WHAT YOU WILL DO - Determine which lines of the records include the word "crystalline", and copy them.

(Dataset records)

-- Opening Marker --

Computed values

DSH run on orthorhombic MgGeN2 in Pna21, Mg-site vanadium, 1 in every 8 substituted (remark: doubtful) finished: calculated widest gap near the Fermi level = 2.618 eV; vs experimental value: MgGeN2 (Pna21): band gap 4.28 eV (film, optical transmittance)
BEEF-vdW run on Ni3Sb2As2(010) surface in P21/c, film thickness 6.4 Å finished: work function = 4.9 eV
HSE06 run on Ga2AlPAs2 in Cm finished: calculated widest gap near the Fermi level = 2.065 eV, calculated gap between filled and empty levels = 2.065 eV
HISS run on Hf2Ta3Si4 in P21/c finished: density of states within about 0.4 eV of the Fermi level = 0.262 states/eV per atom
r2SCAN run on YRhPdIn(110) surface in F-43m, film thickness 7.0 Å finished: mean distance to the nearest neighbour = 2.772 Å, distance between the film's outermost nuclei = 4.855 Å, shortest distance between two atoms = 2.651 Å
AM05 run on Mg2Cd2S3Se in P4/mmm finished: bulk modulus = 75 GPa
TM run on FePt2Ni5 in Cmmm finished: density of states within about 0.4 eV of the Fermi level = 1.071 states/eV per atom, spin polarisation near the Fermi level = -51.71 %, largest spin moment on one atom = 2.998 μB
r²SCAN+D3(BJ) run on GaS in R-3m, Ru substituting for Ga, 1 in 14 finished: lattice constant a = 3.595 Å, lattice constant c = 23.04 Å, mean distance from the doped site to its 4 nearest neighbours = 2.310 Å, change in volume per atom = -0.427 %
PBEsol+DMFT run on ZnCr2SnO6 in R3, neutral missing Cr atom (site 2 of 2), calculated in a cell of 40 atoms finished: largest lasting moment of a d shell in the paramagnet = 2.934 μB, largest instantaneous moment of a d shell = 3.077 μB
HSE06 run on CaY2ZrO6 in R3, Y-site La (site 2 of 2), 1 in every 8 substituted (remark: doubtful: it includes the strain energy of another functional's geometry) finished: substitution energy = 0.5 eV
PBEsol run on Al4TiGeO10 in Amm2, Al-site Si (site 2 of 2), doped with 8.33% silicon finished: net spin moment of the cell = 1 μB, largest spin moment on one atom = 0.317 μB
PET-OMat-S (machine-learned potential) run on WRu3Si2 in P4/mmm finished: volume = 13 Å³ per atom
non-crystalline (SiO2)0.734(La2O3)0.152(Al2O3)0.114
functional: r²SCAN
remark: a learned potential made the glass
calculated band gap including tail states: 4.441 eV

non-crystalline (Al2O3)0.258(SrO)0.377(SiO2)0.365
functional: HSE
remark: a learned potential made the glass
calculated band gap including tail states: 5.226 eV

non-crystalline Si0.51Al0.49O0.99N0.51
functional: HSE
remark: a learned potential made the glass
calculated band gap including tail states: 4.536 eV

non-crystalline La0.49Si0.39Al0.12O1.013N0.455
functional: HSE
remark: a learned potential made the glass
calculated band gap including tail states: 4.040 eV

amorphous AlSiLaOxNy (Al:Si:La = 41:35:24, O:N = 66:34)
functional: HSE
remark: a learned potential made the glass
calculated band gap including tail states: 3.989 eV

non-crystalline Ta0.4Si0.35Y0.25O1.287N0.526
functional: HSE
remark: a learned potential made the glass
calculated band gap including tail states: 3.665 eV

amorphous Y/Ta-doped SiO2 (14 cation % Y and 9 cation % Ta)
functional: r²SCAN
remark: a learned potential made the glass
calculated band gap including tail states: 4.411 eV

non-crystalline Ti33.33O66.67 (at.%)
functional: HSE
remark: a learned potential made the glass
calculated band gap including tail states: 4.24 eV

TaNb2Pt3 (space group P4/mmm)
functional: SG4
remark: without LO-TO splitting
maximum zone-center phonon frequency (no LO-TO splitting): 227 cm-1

-- Closing Marker --
-- Opening Marker --

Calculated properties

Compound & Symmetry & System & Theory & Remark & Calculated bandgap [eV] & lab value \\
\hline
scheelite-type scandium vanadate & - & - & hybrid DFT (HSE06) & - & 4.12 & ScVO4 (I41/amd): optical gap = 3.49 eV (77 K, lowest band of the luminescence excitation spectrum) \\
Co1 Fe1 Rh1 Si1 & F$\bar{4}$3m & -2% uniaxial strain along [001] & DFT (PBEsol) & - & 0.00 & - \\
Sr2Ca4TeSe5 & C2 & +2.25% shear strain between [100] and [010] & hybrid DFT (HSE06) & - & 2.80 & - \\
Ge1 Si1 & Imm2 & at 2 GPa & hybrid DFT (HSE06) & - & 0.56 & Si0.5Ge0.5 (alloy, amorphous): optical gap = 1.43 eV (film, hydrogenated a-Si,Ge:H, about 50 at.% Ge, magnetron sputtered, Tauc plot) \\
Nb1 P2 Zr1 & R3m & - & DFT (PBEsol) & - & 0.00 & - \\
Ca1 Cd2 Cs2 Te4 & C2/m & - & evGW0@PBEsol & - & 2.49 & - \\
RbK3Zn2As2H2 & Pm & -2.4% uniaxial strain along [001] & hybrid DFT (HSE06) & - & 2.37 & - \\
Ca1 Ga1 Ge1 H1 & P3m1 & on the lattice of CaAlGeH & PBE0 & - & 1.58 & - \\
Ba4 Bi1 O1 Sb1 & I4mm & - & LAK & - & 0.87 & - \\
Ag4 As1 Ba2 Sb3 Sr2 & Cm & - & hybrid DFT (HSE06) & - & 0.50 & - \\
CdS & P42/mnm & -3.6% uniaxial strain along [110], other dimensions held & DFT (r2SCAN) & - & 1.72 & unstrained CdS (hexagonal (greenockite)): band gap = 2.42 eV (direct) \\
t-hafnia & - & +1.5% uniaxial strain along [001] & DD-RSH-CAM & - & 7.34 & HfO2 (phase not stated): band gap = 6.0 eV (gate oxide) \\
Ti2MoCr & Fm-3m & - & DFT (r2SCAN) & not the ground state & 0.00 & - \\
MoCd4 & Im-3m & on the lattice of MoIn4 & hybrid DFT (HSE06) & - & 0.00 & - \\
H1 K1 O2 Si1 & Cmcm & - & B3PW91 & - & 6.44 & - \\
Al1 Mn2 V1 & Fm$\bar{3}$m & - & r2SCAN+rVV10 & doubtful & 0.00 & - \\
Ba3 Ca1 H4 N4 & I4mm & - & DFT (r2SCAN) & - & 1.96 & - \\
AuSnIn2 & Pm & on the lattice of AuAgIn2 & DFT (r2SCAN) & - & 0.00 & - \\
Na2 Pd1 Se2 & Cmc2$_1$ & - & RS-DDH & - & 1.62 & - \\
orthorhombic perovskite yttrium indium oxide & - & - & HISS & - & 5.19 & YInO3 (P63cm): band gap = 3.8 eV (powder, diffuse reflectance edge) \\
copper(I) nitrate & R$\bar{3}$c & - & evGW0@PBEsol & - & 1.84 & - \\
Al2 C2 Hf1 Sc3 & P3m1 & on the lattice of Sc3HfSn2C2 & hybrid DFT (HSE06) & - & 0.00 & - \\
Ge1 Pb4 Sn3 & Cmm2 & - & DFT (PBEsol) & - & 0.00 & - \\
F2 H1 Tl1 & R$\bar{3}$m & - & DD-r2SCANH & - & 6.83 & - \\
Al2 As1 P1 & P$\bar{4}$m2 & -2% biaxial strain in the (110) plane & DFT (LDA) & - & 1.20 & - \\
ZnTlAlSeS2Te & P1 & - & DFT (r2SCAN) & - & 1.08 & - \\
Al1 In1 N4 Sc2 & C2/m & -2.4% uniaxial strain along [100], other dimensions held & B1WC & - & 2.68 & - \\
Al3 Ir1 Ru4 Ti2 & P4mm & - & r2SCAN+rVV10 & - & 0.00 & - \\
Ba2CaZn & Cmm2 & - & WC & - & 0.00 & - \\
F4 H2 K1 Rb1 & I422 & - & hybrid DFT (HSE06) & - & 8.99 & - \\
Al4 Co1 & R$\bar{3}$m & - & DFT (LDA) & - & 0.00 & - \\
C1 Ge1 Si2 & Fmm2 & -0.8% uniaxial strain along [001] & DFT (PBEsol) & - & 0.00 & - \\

-- Closing Marker --

ANSWER FOR THE TASK -
non-crystalline (SiO2)0.734(La2O3)0.152(Al2O3)0.114
non-crystalline (Al2O3)0.258(SrO)0.377(SiO2)0.365
non-crystalline Si0.51Al0.49O0.99N0.51
non-crystalline La0.49Si0.39Al0.12O1.013N0.455
non-crystalline Ta0.4Si0.35Y0.25O1.287N0.526
non-crystalline Ti33.33O66.67 (at.%)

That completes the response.